Extract provided
____________
Evoke ancient dreams













Sunday, April 23, 2017

Rejoys

Monday
Almost unnoticed, pines also begin annual renewals of leaves and cones.
  • A few days of much above average temperatures and a return to “normal” temperatures have transformed outdoors immensely.  Bushes are in full bloom or well on their way, yellow patches sparkle on newly verdant lawns and roadsides.  Birds are in full throat, even managing to occasionally drown out the leaf-blowers and lawn-mowers also just out of hibernation.  People smile, children jump about happily, and all the world is an optimistic place.
  • Some would wish to be nothing more than logic.  Cybernicists dream of pouring themselves into cold silicon and living forever as frozen circuits.  Spring days are a reminder that we are not mostly logic, but rather emotions and senses and memories and flesh and blood and none of that translates to transistors.  We should glory in being who we are, which is more than we can possibly imagine, in an infinite world still perfectly suited to our needs.
Tuesday
Early boat traffic is now constant, but most docks remain winter empty.
  • Robins are everywhere, hopping about the lawn, seeming to listen intently, pecking away.  Supposedly they search for worms, even in frozen ground when they arrive a bit too early.  That hardly explains their journey across vast asphalt driveways with the same rhythm.  So concentrated on their task that they often ignore people until someone is right on top of them.  A wonderful mark of returning spring, a certain sign that real winter has ended.
  • Once upon a time I would have tried to see if my conventional wisdoms are true.   What do robins really eat, where do they overwinter?  Now that my curiosity is aroused, I may even take a few seconds to look up the facts.  But lately my pleasure in noticing such things is not particularly enhanced by knowing more.  I am content to watch and enjoy and simply rejoice that there are still wild birds with mysteries (at least to me) in the world. 
Wednesday
Two confused ospreys, after their nest was cleared off a boat by the owner.
  • Biblically, this is the day the lord has made, ee cummings called it the sun’s birthday.
  • Each day is the present day, the feast day, the important day, and the only real day we experience.
Thursday
Hills change hue day by day, almost hour by hour, as sap rushes about frantically waking things up.
  • In conventional jargon,  spring in Huntington has reached a tipping point.  It is possible to imagine a late blizzard or freeze, but events like that are nearly in the category of imagining nuclear war.  Under normal circumstances _ another cliché _ flowers and leaves are so far advanced that there is no going back.
____________
What you will do
According to the spring blog entries, what do robins supposedly search for, even in frozen ground?

Data
____________
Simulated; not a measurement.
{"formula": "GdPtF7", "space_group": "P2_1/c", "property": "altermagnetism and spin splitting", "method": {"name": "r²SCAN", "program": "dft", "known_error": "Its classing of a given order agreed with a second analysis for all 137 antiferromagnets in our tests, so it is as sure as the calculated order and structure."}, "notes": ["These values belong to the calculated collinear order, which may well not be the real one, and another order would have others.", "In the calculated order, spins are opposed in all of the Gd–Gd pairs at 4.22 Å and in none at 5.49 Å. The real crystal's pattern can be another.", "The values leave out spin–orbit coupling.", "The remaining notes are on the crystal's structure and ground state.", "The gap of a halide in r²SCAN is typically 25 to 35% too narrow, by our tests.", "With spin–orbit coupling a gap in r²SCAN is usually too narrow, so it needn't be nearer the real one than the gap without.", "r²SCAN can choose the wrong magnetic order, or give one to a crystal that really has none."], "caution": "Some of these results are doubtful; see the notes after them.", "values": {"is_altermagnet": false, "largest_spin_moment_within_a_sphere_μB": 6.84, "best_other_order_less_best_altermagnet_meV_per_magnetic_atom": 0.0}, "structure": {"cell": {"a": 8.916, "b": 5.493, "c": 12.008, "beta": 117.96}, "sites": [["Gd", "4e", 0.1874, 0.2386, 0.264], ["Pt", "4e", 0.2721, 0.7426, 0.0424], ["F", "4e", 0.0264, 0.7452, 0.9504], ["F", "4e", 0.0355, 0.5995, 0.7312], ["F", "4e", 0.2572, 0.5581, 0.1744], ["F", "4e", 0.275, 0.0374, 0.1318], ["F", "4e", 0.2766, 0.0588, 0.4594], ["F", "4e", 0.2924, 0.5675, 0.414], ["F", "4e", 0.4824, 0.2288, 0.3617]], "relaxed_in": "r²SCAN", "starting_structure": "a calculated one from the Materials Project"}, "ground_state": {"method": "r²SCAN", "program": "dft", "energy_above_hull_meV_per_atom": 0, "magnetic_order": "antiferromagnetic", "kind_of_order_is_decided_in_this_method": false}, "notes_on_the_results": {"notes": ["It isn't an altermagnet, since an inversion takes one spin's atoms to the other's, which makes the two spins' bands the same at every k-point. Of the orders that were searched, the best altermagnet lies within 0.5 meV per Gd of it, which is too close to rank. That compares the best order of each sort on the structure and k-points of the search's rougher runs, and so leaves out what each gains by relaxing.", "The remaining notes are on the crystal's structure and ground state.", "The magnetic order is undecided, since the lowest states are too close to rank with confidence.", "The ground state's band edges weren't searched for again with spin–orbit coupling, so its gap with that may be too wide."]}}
____________
Answer section
Worms.